Search code examples
apache-sparkpyspark

Replace set of values in a column with NULL


I have a dataframe having ~100 columns, with various types including StringType(), IntegerType(), BooleanType(), ArrayType(StringType()). Few of these columns (including boolean/array types) have junk values from data provider such as junk,NULL,default..etc. I need to replace these values with NULL , not NULL string.

values_to_replace = ["junk", "NULL","default"]
replacement_value = None

for column in df.columns:
    df = df.withColumn(column, when(col(column).isin(values_to_replace), replacement_value).otherwise(col(column)))

Question: Above part of replacement works fine for string type, but running into error when dealing with columns having non string datatypes such as boolean/array. Running into below error.

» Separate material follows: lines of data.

First-principles data

Crystal; Space group; Case; Functional; Remark; Result
the aqueous cleavage of the Si-N bond of Si(NH2)2F-NHSiH3 (a cluster model of silicon nitride) by HF; -; 4 further explicit waters, etchant at 1 mol/L, associative path; ωB97M-V/SMD//B3LYP-D4; "this method missed its lab check; a structure keeps a stray imaginary mode; the vibrations don't confirm a saddle"; electronic energy of the fifth transition state relative to the separated reactants (H transfer) -109.2 kJ/mol
bare Ir(111); -; "surface Ir atom (bonded to 9 Ir, and to C of the adsorbate; 0.1 Å above the adsorbate-free surface's top heavy atom) beside intact adsorbed (1,3-cyclohexadiene)(methylcyclopentadienyl)iridium, coverage 0.98 per nm²"; r2SCAN on r2SCAN+rVV10 geometries; partly dissociated, with a bond stretched by over 18%; "ground-state Bader charge of Ir 0.08 e; atoms-in-molecules (AIM) charge on Ir with the core vacancy present and its charge counted -0.10 e"
ZnO (P63mc) with Nb on 2.78% of the Zn sites (1.2×10²¹ cm⁻³); -; periodic array of neutral dopants, at the undoped r2SCAN lattice, site symmetry m, no spin-orbit coupling; LAK on r2SCAN geometries; "not checked against measurements; another form is close in energy, and other methods may prefer it"; "mean energy of the lowest majority-spin Nb d level in the conduction band (above the valence band edge) 2.55 eV; bottom of the lowest majority-spin Nb d level in the conduction band (above the valence band edge) 2.41 eV; top of the lowest majority-spin Nb d level in the conduction band (above the valence band edge) 2.68 eV; occupancy of the lowest majority-spin Nb d level in the conduction band 93 %; share on Nb of the lowest majority-spin Nb d level in the conduction band 72 %"
4H-SiC; -; Ta at the Si position (Ta_Si), at a cubic (k) Si lattice site, total spin moment 0 μB in the +1 charge state and 1 μB in the 0 charge state; HISS; such values missed their lab check; "Franck–Condon shift dFC in charge state +1, from the geometry of charge state 0 0.41 eV; dimensionless Huang–Rhys coupling constant S for the defect relaxing in charge state +1 from its charge 0 geometry 9.9; effective mode energy in charge state +1, one-dimensional +1/0 configuration coordinate 35 meV; Franck–Condon shift dFC in charge state 0, from the geometry of charge state +1 0.37 eV; dimensionless Huang–Rhys coupling constant S for the defect relaxing in charge state 0 from its charge +1 geometry 9.3; effective mode energy in charge state 0, one-dimensional +1/0 configuration coordinate 33 meV"
ordered Sc0.125Al0.875N; #8; C at the N position (C_N), ordered alloy, 4b site with 3 Al and 1 Sc nearest neighbors at an average distance of 1.91 Å; r2SCAN with HSE06 band edges; "such peaks were too low in GaN; this method missed its lab check on levels"; peak emission energy Eem for electron capture at charge 0 (if radiative) 2.04 eV
α-cristobalite SiO2(101) with 4.9 single silanols per nm²; -; "etch step (*O)2TiF2 + HF(g) → (*O)TiF3 + *OH (HF breaking the Ti-O back bond; once the site has reacted with 1 HF; Ti in place of the reacting Si atom; the site also has a dative bond to *OH), 1.63 nm² cell"; HSE06-D3(BJ)//r2SCAN+rVV10 with a ωB97M-V cluster correction; not checked against measurements; "reactant adsorption energy (negative if bound) -0.67 eV; energy of reaction (infinitely separated reactants to product) -0.38 eV"
bare W(110); -; "reaction [C2H3O2]* + HfCpCl3 → Cl* + [C2H3O2]Hf(C5H5)Cl2* (HfCpCl3 = trichloro(cyclopentadienyl)hafnium) at a full inhibitor layer of acetic acid (bound by AcOH → C2H3O2* + ½ H2; 7.4 per nm²), less one molecule per cell,, 1.48 nm² cell"; r2SCAN+rVV10; "not checked against measurements; an unconfirmed saddle"; "saddle-point energy relative to the isolated reactants 1.74 eV; activation barrier from the adsorbed state 2.16 eV"
splitting of CCHCHCHCCC* into CCHCHCHC* + C2* on the mixed aluminum/cobalt-terminated CoAl(110) surface; -; -; harmonic transition-state theory on rev-vdW-DF2; this method missed its lab check on barriers; "lg(k_fwd/s⁻¹) at 200 °C 9.8; lg(k_fwd/s⁻¹) at 300 °C 10.3; lg(k_fwd/s⁻¹) at 400 °C 10.7"
diamond cubic Si; Fd-3m; As on Si's site next to Pt on Si's site, charge 0, spin 1/2, about Cs symmetry, nucleus: Si with 3 Si at 2.34 to 2.36 Å and 1 As at 2.38 Å, 3.88 Å from the atom with the most spin, mean of 2 alike; DD-PBE0 on HSE06 geometries; the isotropic part lacks core polarization; "isotropic hyperfine interaction with the ²⁹Si nucleus -12.4 MHz; anisotropic part b of the silicon-29 hyperfine interaction (where A∥ = a + 2b) -1.97 MHz"
β-Si3N4(0001) with 6.0 NH2 and 6.0 NH per nm²; -; "band of the wag of NH2 bonded to two Si (one mode per cell) at the reacting site after the step N-MoCl4* + NH3 → N-MoCl3(NH2)* + HCl (earlier: MoCl5 binds at N-H and loses Cl as HCl; one surface proton had also moved), 1.5 nm² cell"; PBEsol; "such values missed their lab check in r2SCAN+rVV10; the product may have lower forms"; harmonic vibrational frequency 1250 1/cm
C substituting for Si at the coincidence interface of B20 CoSi(001) with Ti-terminated TiN(111); -; substituting for Si 1.2 Å from the interface plane, one solute atom per 1.15 nm², matched at 6:15 surface cells, rotated by 0°, TiN strained by 1.5% and -2.4%; r2SCAN; "not checked against measurements; an idealized interface, with no sites tried inside the TiN; may not be fully relaxed; the host has moments that may be an artifact; the interface was relaxed in a higher electronic state"; bulk-to-segregation-site energy difference for the solute, substitutional in bulk CoSi as reference (negative = exothermic segregation) -2.10 eV
gas-phase reaction Si(CH3)3(OCH3) + Si(NH2)4 → Si(CH3)3(NHSi(NH2)3) + CH3OH; -; "second reactant: a molecular model of an amino group; surface modeled: silicon nitride"; ωB97M-V//ωB97X-D3(BJ); not checked against measurements; enthalpic barrier at 298 K from infinitely separated reactants along the singlet reaction path 132.5 kJ/mol
the gas-phase dissociation LaCl3(AsH3)⁻ → LaCl3⁻ + AsH3; -; -; ωB97M-V//ωB97X-D3(BJ); not checked against measurements; reaction energy for dissociation at 0 K 0.21 eV
zincblende Si0.5Ge0.5; -; O interstitial (O_i), an ordered alloy, charge 0, Cs symmetry, local vibrational mode: the 2nd highest of 2; HSE06 at r2SCAN's lattice; -; harmonic frequency calculated in the 64-atom host supercell with one k-point 503 1/cm
the gas-phase reaction SnMe2F2 → SnMe2F + F; -; -; a collision-limit estimate on ωB97M(2)//PBE0-D3(BJ); not checked against measurements; "log10(k∞,max/s⁻¹) at 200 °C -38.7; log10(k∞,max/s⁻¹) at 300 °C -28.9; log10(k∞,max/s⁻¹) at 400 °C -22.0"
unsupported (100) nanosheet comprising 6 cationic layers of orthorhombic Pca21-HfO2; -; c-axis polarization, NH-for-O substitution on both sides of the slab (2 per side, cell area 25 Å²); one-shot HSE06 on r2SCAN+rVV10 orbitals and geometries; "not checked against measurements; sensitive to the arrangement of H"; IP − IP_bare (each from the bulk valence band edge and averaged over both faces) -2.14 eV
gaseous RhO2; -; name: rhodium dioxide; B2GP-PLYP-D3(BJ)//ωB97X-D3(BJ); not checked against measurements; "EA_vert 2.30 eV; electron affinity E(optimized neutral) − E(optimized anion) 2.45 eV"
an isolated pair of neutral Ti and Kr atoms; -; lowest electronic state found, head-on collision, by centre-of-mass energy; scalar-relativistic r2SCAN; not checked against measurements; "minimum internuclear distance at a collision energy of 1000 eV 0.553 Å; minimum internuclear distance at a collision energy of 3000 eV 0.384 Å"
organosilica glass (SiCOH) with Si:CH3 = 3:1 (model composition Si30C10O55H30); -; one N2 molecule, at rest in the lowest-energy site of one cell, centered 3.42 Å from the nearest atom of the pristine glass, shortest contact N–H 3.15 Å; r2SCAN+rVV10; the glass is a bond-switching model; "highest harmonic frequency of the guest (host atoms fixed) 2500 1/cm; 2nd highest harmonic normal-mode frequency of the gas species with the glass network fixed 80 1/cm; harmonic wavenumber ν̃ of the 3rd highest guest mode in a rigid glass matrix 60 1/cm; 4th highest guest harmonic frequency in the frozen-host approximation 40 1/cm; 5th highest guest harmonic frequency in the frozen-host approximation 40 1/cm"
the reaction Mo(PF2)(PF3)2* → Mo(PF2)(PF3)* + PF3* on Mo(110); -; -; r2SCAN+rVV10//rev-vdW-DF2; "the same calculation in rev-vdW-DF2 missed its lab check; further bonds break past the saddle"; reaction barrier measured from the adsorbed reactant 0.39 eV
reaction CCCC* → 2 C2* on Ni-terminated δ-Ni2Si(100) (axes b < a < c); -; -; harmonic transition-state theory on r2SCAN+rVV10//rev-vdW-DF2; the same calculation in rev-vdW-DF2 missed its lab check on barriers; "lg(k_fwd/s⁻¹) at 200 °C 3.2; lg(k_fwd/s⁻¹) at 300 °C 4.8; lg(k_fwd/s⁻¹) at 400 °C 5.8; log10(k_rev/s⁻¹) at 300 °C, per site at unit coverages 2.1"
tetragonal GeO2; -; defect pair of a H interstitial and Si at the Ge position (H_i–Si_Ge), charge +1, atom: Si with 6 O at 1.71 to 2.04 Å, part of the defect; r2SCAN; -; ground-state Bader charge of Si 3.24 e
oxygen–sodium neutral-atom pair in isolation; -; most stable electronic state found within the spin-unrestricted approach; scalar-relativistic r2SCAN; -; "⟨S^2⟩ at 0.7 Å separation 0.75; ⟨S^2⟩ at 0.8 Å separation 0.75; ⟨S^2⟩ at 0.9 Å separation 0.75; ⟨S^2⟩ at 1 Å separation 0.75; ⟨S^2⟩ at 1.1 Å separation 0.75; ⟨S^2⟩ at 1.2 Å separation 0.75"
amorphous Si40C44H60 (SiC:H, [H] = 42 at.%); -; one Kr atom, site of lowest insertion energy in one supercell, nearest atom of the unperturbed glass 1.64 Å from its center, tightest contact Kr–H 2.37 Å; rev-vdW-DF2 on r2SCAN+rVV10 geometries; "not checked against measurements; the glass is a bond-switching model"; incorporation energy relative to the isolated gas species (negative if bound) 0.75 eV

Cannot resolve "(col_name1 IN (junk, NULL, default))" due to data type mismatch: Input to in should all be the same type, but it's ["ARRAY", "STRING", "STRING", "STRING"].;

Cannot resolve "(col_name2 IN (junk, NULL, default))" due to data type mismatch: Input to in should all be the same type, but it's ["BOOLEAN", "STRING", "STRING", "STRING"].;

How can we handle this replacement for all datatypes?


Solution

  • If you want to use a common logic for all data types using isin, you can convert non-string columns to string type temporarily for the replacement operation

    from pyspark.sql.functions import when, col
    from pyspark.sql.types import StringType
    values_to_replace = ["junk", "NULL", "default"]
    replacement_value = None
    for column in df.columns:
    # Convert non-string columns to StringType for replacement
        df = df.withColumn(
           column,
           when(col(column).cast(StringType()).isin(values_to_replace),
           replacement_value).otherwise(
           col(column)
           )
    )
    # Ensure consistent NULL representation for all data types
    df = df.na.fill(replacement_value)